§ Excerpt to read
----
Each of the five declarations filed, including the Myles declaration, alleges that the declarant
“consistently worked more than forty (40) hours per week” to meet required production goals. (Opp.
8.) In addition, each declaration included the following information to explain their belief that their
experiences were shared by all other PMC loan officers:
Over the years I frequently discussed Prosperity’s policies and loan products with
other Loan Officers. I attended training sessions with other Loan Officers from
various areas of the country. I often consulted with other Loan Officers about my
work. Based on this, I am informed and believe that other Loan Officers were
classified as exempt and performed the same job duties as me.
(Id.) Two of the four opt-in plaintiff declarants, like Myles, stated that they rarely met customers
outside of Long & Foster’s office location, and Watkins alleges he rarely met with customers outside
of his PMC office. Westfall stated that she never met with customers outside of the Long & Foster
office.
On September 23, 2011, lead plaintiff Myles filed a motion for conditional certification and
judicial notice. The motion requested the court certify for collective action “[a]ll persons who
worked for Prosperity Mortgage Company as a loan officer at any time within three years of the date
the Court grants this motion and April 1, 2011.” With the motion, the lead plaintiff submitted a
proposed judicial notice, requesting the court approve the form, content, and plan for distribution,
and requesting an order requiring PMC to produce a list of all persons employed by the company
within the last three years.
PMC has filed a motion in opposition to conditional certification, and plaintiffs have filed a
reply. PMC also filed a motion for a surreply, and lead plaintiff filed a subsequent response.
II. DISCUSSION
7
Under the FLSA, a collective action for unpaid overtime wages may be maintained “by any
one or more employees for and in behalf of himself or themselves and other employees similarly
situated.” 29 U.S.C. § 216(b) (emphasis added). Section 216(b) provides “an ‘opt-in’ scheme
whereby potential plaintiffs must affirmatively notify the court of their intention to become a party
to the collective action.” Marroquin v. Canales, 236 F.R.D. 257, 259 (D. Md. 2006). “To effectuate
the remedial purpose of this act, it is well settled that district courts have the discretion, in
appropriate cases, to allow such claims to proceed as a collective action and to facilitate notice to
potential plaintiffs.” Id. (citing Camper v. Home Quality Mgmt. Inc., 200 F.R.D. 516, 519 (D. Md.
----
§ What to do
According to the court opinion on the Prosperity Mortgage Company loan officers, on what date did lead plaintiff Myles file a motion for conditional certification and judicial notice?

§ Given entries
----
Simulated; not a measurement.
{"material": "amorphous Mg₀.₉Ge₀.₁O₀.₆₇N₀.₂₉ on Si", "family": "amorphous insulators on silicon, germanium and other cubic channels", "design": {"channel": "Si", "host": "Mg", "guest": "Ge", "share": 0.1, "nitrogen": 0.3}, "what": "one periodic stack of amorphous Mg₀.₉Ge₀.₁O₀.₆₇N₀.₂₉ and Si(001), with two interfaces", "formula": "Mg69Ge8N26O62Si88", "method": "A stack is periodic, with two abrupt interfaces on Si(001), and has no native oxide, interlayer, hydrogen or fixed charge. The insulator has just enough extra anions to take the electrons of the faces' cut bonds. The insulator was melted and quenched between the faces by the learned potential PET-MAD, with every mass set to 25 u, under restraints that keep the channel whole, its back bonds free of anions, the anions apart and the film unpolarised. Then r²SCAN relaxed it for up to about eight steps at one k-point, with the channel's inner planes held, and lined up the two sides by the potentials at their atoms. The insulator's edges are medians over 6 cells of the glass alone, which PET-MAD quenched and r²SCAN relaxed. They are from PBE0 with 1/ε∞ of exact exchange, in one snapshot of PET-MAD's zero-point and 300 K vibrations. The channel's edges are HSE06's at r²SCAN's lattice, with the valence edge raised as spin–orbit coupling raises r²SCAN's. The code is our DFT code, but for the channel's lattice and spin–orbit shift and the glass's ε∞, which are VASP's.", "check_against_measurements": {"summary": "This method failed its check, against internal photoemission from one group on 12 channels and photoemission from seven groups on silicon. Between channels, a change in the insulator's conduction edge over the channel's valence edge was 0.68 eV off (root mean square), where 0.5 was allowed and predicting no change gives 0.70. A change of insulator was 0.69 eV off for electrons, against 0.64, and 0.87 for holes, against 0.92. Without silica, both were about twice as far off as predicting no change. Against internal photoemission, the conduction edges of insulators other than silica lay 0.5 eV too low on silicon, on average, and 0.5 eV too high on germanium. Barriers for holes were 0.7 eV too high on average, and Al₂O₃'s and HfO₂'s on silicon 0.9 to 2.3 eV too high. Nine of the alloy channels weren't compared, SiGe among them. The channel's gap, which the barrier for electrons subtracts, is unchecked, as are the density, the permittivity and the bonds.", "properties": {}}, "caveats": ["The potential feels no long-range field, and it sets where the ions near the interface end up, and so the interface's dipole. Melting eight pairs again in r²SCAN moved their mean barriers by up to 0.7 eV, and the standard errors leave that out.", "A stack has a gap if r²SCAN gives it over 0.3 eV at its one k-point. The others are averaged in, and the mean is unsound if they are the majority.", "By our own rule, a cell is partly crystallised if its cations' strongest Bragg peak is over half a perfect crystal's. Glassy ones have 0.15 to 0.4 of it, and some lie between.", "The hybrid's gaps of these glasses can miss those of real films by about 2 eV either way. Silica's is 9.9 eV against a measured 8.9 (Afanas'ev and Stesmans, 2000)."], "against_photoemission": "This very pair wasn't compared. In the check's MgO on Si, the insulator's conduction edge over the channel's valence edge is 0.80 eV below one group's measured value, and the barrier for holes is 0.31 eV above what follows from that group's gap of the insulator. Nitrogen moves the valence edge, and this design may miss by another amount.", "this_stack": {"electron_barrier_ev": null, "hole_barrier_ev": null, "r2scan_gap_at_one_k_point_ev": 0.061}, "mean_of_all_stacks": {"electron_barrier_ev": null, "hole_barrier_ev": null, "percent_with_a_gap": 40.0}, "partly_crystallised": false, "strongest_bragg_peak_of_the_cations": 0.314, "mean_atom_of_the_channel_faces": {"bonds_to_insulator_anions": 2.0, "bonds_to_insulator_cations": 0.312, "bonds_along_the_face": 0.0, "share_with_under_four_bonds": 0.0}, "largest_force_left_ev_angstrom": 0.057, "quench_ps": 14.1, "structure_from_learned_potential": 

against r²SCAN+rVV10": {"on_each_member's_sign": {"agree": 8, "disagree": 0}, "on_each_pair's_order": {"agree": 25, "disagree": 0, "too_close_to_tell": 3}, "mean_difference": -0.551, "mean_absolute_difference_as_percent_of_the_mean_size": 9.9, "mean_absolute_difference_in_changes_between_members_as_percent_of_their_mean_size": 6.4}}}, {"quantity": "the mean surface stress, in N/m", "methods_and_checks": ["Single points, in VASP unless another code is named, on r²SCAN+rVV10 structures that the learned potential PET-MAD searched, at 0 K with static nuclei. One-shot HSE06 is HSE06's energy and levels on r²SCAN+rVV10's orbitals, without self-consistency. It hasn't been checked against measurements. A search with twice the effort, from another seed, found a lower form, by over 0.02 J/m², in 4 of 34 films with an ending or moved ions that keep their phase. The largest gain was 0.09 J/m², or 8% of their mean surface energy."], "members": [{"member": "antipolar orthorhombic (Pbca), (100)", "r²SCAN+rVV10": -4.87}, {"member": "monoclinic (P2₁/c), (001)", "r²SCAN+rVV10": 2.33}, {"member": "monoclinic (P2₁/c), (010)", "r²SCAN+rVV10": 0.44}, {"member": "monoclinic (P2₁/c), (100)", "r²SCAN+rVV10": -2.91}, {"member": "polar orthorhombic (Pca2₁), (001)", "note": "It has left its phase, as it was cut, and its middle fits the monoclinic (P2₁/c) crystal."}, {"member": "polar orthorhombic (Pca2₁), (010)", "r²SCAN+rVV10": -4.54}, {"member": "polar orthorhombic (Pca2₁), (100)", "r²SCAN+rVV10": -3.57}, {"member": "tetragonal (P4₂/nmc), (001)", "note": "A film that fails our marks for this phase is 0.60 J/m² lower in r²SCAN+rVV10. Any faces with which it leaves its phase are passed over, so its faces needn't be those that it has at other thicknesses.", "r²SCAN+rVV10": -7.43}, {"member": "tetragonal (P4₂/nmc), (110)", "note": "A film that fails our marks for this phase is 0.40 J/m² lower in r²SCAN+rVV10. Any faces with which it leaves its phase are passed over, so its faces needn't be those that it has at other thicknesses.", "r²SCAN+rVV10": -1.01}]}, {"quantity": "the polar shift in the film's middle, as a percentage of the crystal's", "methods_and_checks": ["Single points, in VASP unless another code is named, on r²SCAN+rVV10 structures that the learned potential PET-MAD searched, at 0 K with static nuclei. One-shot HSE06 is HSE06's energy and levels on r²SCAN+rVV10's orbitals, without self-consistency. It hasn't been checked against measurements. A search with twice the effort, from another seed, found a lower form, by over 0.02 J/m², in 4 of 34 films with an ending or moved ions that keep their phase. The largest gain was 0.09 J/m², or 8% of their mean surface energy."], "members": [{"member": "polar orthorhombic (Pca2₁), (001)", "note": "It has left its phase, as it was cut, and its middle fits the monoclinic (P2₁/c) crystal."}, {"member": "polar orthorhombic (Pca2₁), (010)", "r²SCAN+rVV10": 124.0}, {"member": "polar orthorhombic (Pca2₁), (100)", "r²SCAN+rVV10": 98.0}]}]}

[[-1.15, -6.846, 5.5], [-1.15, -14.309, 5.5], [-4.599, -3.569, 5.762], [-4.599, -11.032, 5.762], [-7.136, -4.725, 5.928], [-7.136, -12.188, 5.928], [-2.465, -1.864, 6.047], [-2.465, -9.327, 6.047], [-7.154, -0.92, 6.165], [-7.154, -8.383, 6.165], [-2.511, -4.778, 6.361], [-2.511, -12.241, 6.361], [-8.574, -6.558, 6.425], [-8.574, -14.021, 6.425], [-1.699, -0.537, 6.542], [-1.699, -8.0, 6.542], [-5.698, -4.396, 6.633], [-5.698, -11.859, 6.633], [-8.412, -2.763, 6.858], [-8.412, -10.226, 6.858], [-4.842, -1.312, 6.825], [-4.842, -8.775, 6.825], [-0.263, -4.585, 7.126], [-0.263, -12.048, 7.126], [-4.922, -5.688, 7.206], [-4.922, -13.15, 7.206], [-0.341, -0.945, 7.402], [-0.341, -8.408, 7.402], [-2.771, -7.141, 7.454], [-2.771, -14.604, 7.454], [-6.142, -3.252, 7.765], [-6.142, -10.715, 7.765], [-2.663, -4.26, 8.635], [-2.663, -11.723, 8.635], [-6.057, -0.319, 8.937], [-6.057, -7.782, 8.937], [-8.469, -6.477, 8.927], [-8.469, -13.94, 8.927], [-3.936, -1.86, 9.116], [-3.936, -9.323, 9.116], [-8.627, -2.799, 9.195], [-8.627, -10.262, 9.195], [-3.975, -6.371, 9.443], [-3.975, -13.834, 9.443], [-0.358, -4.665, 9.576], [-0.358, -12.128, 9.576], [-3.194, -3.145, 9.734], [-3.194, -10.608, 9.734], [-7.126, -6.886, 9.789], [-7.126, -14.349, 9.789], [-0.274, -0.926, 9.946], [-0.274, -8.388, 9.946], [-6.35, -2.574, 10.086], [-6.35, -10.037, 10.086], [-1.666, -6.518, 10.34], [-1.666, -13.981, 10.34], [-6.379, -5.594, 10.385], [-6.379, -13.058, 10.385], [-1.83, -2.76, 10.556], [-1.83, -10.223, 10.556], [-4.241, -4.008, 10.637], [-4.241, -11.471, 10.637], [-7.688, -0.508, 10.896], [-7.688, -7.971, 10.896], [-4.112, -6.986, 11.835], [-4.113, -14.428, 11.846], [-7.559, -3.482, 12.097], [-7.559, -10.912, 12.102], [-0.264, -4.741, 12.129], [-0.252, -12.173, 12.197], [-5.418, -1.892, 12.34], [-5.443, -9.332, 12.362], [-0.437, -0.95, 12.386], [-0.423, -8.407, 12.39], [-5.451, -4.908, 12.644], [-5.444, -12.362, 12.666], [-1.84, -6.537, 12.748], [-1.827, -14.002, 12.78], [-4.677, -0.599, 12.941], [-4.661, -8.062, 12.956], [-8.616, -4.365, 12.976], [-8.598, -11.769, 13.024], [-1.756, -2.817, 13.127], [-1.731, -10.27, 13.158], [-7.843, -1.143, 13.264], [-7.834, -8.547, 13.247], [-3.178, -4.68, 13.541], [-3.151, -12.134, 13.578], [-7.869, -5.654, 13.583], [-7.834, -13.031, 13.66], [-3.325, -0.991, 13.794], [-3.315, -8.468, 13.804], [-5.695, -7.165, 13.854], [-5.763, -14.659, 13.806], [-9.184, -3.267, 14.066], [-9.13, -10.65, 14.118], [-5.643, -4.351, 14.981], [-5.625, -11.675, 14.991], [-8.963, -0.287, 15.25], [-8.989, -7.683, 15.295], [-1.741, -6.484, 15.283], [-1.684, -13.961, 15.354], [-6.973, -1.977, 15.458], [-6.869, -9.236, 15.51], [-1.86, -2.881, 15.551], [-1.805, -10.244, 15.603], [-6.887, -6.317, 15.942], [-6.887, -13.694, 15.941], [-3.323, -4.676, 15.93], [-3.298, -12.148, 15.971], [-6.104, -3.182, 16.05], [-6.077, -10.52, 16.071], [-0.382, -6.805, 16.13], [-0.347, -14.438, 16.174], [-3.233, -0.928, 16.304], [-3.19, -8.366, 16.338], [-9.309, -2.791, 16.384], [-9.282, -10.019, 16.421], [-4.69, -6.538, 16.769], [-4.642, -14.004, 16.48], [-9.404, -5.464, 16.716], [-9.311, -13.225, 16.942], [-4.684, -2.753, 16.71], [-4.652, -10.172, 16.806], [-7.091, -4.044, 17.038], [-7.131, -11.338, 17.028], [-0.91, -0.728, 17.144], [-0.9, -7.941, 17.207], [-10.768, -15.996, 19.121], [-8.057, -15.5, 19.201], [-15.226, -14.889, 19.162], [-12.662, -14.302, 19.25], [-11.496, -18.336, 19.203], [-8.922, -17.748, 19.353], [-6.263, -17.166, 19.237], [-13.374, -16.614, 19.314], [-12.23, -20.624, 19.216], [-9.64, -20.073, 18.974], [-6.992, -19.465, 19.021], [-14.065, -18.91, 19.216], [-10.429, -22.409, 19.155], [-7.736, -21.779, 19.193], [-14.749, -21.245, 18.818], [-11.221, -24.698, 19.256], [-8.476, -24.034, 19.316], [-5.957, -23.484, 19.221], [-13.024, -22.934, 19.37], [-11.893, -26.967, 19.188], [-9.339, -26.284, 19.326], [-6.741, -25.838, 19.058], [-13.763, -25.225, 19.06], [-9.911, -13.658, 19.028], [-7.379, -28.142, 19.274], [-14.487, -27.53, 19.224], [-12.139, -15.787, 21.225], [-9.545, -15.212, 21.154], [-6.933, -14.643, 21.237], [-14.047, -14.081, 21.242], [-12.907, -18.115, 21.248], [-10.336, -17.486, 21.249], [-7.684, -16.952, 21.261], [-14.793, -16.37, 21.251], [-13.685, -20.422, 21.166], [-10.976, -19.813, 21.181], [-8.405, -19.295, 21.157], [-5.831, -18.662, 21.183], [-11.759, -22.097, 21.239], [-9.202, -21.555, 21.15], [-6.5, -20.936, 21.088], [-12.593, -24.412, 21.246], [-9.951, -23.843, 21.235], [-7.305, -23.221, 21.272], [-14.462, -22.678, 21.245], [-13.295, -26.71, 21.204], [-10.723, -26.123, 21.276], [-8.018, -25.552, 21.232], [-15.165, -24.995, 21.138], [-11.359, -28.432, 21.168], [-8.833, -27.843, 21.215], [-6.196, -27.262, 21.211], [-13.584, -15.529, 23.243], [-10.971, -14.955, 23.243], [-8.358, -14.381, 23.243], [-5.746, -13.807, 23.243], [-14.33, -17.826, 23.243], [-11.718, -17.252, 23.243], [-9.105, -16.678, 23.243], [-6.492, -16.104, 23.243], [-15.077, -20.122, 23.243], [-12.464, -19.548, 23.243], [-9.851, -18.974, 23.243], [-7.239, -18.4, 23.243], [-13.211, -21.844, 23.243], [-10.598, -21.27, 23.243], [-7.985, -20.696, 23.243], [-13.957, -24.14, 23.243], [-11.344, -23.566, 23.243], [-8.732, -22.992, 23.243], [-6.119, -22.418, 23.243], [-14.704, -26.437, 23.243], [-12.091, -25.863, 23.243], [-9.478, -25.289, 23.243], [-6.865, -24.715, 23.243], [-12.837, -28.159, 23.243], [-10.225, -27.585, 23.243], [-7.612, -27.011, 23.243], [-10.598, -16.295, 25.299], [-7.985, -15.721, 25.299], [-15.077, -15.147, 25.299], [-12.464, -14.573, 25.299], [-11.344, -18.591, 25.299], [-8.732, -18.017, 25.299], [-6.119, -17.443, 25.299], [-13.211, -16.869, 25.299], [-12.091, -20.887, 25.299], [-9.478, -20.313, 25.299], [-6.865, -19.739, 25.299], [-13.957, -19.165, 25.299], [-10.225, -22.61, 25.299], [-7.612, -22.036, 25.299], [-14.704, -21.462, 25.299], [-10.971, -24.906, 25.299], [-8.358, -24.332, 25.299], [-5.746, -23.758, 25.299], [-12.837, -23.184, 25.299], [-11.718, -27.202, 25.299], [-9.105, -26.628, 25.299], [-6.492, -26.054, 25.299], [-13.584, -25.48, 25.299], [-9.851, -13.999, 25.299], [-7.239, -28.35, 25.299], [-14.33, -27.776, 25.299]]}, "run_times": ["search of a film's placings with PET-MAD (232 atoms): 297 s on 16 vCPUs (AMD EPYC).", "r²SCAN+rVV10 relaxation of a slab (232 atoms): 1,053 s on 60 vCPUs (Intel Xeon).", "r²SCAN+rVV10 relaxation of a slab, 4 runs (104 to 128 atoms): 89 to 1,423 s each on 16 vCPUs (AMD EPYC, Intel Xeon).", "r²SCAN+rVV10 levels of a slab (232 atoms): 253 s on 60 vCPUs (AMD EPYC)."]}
----
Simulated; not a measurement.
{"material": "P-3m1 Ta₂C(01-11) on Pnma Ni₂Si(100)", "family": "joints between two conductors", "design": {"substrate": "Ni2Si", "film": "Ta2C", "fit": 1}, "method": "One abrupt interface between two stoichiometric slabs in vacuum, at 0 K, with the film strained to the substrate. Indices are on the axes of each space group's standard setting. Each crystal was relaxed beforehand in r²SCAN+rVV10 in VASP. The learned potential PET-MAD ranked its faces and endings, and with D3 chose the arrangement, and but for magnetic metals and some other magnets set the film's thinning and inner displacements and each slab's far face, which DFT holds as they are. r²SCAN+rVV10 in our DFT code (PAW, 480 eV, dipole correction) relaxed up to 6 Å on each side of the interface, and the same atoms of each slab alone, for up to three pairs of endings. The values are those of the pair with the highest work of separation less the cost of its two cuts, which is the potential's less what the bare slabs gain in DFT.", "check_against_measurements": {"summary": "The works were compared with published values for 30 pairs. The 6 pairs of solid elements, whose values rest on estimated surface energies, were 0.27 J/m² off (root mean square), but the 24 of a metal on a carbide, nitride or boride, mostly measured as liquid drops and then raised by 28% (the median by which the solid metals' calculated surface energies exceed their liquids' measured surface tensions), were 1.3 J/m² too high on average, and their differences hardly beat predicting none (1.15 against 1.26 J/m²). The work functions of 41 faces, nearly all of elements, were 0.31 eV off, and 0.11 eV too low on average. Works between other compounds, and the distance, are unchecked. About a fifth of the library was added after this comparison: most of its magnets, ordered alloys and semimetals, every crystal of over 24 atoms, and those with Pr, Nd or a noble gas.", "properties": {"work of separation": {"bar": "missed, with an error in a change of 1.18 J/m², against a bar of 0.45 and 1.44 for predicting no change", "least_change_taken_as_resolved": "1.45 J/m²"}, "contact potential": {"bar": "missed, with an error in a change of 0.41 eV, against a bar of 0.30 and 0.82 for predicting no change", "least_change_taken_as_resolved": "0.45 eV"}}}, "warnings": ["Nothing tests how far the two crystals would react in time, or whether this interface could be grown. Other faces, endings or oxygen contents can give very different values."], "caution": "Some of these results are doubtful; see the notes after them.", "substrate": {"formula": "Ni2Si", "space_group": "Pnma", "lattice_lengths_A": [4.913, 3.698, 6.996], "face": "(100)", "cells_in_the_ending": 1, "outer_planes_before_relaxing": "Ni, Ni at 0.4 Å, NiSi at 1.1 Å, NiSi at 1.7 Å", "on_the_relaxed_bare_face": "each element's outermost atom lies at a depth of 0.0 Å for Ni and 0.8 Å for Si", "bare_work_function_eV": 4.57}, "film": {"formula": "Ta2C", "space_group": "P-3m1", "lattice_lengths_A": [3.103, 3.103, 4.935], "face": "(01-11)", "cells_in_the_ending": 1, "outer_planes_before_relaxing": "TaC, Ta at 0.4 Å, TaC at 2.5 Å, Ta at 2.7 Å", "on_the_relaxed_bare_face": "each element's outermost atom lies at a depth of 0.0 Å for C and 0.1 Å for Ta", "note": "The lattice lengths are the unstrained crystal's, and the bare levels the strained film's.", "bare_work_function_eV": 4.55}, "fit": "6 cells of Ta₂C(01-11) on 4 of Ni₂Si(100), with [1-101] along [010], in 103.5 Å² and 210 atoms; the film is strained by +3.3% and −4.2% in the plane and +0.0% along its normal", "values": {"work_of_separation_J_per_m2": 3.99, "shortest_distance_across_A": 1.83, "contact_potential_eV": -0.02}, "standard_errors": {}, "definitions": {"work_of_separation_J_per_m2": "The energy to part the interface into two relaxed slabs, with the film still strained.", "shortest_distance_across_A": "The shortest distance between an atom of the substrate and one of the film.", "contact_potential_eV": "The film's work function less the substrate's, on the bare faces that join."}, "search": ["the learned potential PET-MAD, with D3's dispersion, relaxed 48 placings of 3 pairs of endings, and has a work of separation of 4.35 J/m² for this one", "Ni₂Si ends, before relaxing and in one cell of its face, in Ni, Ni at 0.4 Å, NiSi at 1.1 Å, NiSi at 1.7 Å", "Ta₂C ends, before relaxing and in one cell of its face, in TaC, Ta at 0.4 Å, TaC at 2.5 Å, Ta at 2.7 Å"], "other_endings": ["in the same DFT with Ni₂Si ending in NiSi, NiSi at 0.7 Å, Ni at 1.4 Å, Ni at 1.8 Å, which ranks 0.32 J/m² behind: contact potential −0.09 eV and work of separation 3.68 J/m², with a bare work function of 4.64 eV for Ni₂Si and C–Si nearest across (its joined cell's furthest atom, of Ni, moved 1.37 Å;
----
§ Result of this exercise
September 23, 2011